Comment by joshmn

1 day ago

I have a moderately sized 2TB production database I have enjoyed using pgBackRest on, and was—this week—going to set it up on another 8TB database we have.

What's the next-closest thing? wal-g? barman? databasus? I only get to cosplay as a DBA.

13 comments

joshmn

sgarland 1 day ago

I've used barman on somewhat large-ish DBs (30+ TB), and had no complaints with it. I am a DBRE, if that holds any weight.

briffle 21 hours ago
We recently moved from Barman to pgBackrest. Our main complaints with barman were that incremental backups utilized hardlinks. Which was great, we could have our 7TB database backed up, and the next day, only 20GB in changes. But, when replicating that data to cloud storage, there is no concept of hardlinks, so now we had to push 14TB to cloud storage. Also, at least last time we looked a while back, file compression was only the WAL files, unless you used the newer barman-cloud-backup tool, which we did not.
Also, pgBackrest lets you do the majority of the backup from a physical standby, which is VERY nice for removing the load off production.
None of these seemed like issues, until we looked at pgBarman, and suddenly realized how nice that would be.
- sgarland 13 hours ago
  
  We just piped the backups through pigz for compression; rapidgzip also exists for parallelized decompression (or any other compression algorithm you’d like to use, of course).
joshmn 1 day ago

barman seems to cover "Natural disaster" in their docs. Seems good.
I'll take a look. Thanks!

ramraj07 1 day ago

Backing up multi terabyte production postgres databases is not merely cos playing ha ha

3manuek 21 hours ago

The "closest" would be using Barman with hook scripts (https://docs.pgbarman.org/release/3.18.0/user_guide/hook_scr...) if you rely on cloud storage for storing backups.

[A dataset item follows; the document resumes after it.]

According to ωB97M-V/SMD//B3LYP-D4, germanium Ge-Ge bond oxidation (aqueous, oxidizer HOCl, cluster model Ge(GeH3)(OH)2-GeH3) (3 further explicit waters, etchant at 1 mol/L, multistep oxidation) (remark: this method missed its lab check) has an electronic energy of the reactant complex relative to the separated reactants of -44.6 kJ/mol, an electronic energy of the first transition state relative to the separated reactants (Ge-O forms and 3 H transfers) of 20.7 kJ/mol, an electronic energy of the intermediate relative to the separated reactants (adduct) of -36.4 kJ/mol, an electronic energy of the second transition state relative to the separated reactants (Ge-O forms, Ge-Ge breaks and O-Cl breaks) of 46.1 kJ/mol and an electronic energy of the product complex relative to the separated reactants of -367.8 kJ/mol. At the ωB97M-V/SMD//B3LYP-D4 level, the aqueous cleavage of the Hf-O bond of Hf(OH)3-OHf(OH)3 (a cluster model of HfO2) by F⁻ (3 further explicit waters, etchant at 1 mol/L, a path on which the metal first binds the new group) (remark: this method missed its lab check; includes the metal's uptake of water; the metal may hold too few waters; forms with a further bridge, which can be much lower, were left out) shows an electronic energy of the reactant complex relative to the separated reactants of -131.5 kJ/mol, an electronic energy of the first transition state relative to the separated reactants (Hf-F forms) of -100.6 kJ/mol, an electronic energy of the intermediate relative to the separated reactants (with the bond whole and a new group other than water on the metal) of -192.1 kJ/mol, an electronic energy of the second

https://github.com/aiven-open/pghoard seems like a good option too, but I haven’t tested it yet to have a solid opinion.

drcongo 1 day ago

I can beat you on the timing - I'd never used pgBackRest before, but started setting it up on a project about 2 hours ago, by the time I'd finished the README had been updated.

infinet 19 hours ago

Anyone put the standby on ZFS or other filesystems that can take snapshots for backup?

skibbityboop 10 hours ago

Not for PostgreSQL, but for MariaDB we run replicas in FreeBSD jails on a server with lots of ZFS space. The jailed Maria instances just stop every hour (so the DB flushes everything to disk), the host snapshots all of their data volumes, and then starts the jails back up. Within a minute or so they're fully caught up to the primaries again. Gives us months and months of recovery checkpoints.
It's great because it's a completely clean save from a shutdown state, so when we need a scratch copy of a database it only takes as long as cloning whatever snapshot we want (depending on how far back we need to to), then starting a scratch jail that runs from those clone filesystems. When finished, just shutdown scratch and delete the clones, it's like it never happened.
abrookewood 12 hours ago

A previous company I was at did this on the primary. It always seemed to work, but no one was really comfortable with it, largely because there wasn't too much ZFS experience at the time and also because the process did not coalesce the database before doing it. I think it's still a valid strategy, but not one I have had time to verify thoroughly.

hosteur 1 day ago

databasus does not do PITR.

zigzag312 1 day ago

Is that info up-to-date? Their readme states:

  **Backup types**
  
  - **Logical** — Native dump of the database in its engine-specific binary format. Compressed and streamed directly to storage with no intermediate files
  - **Physical** — File-level copy of the entire database cluster. Faster backup and restore for large datasets compared to logical dumps
  - **Incremental** — Physical base backup combined with continuous WAL segment archiving. **Enables Point-in-time recovery (PITR)** — restore to any second between backups. Designed for disaster recovery and near-zero data loss requirements

EDIT: It seem PITR has been added this March (for PostgreSQL)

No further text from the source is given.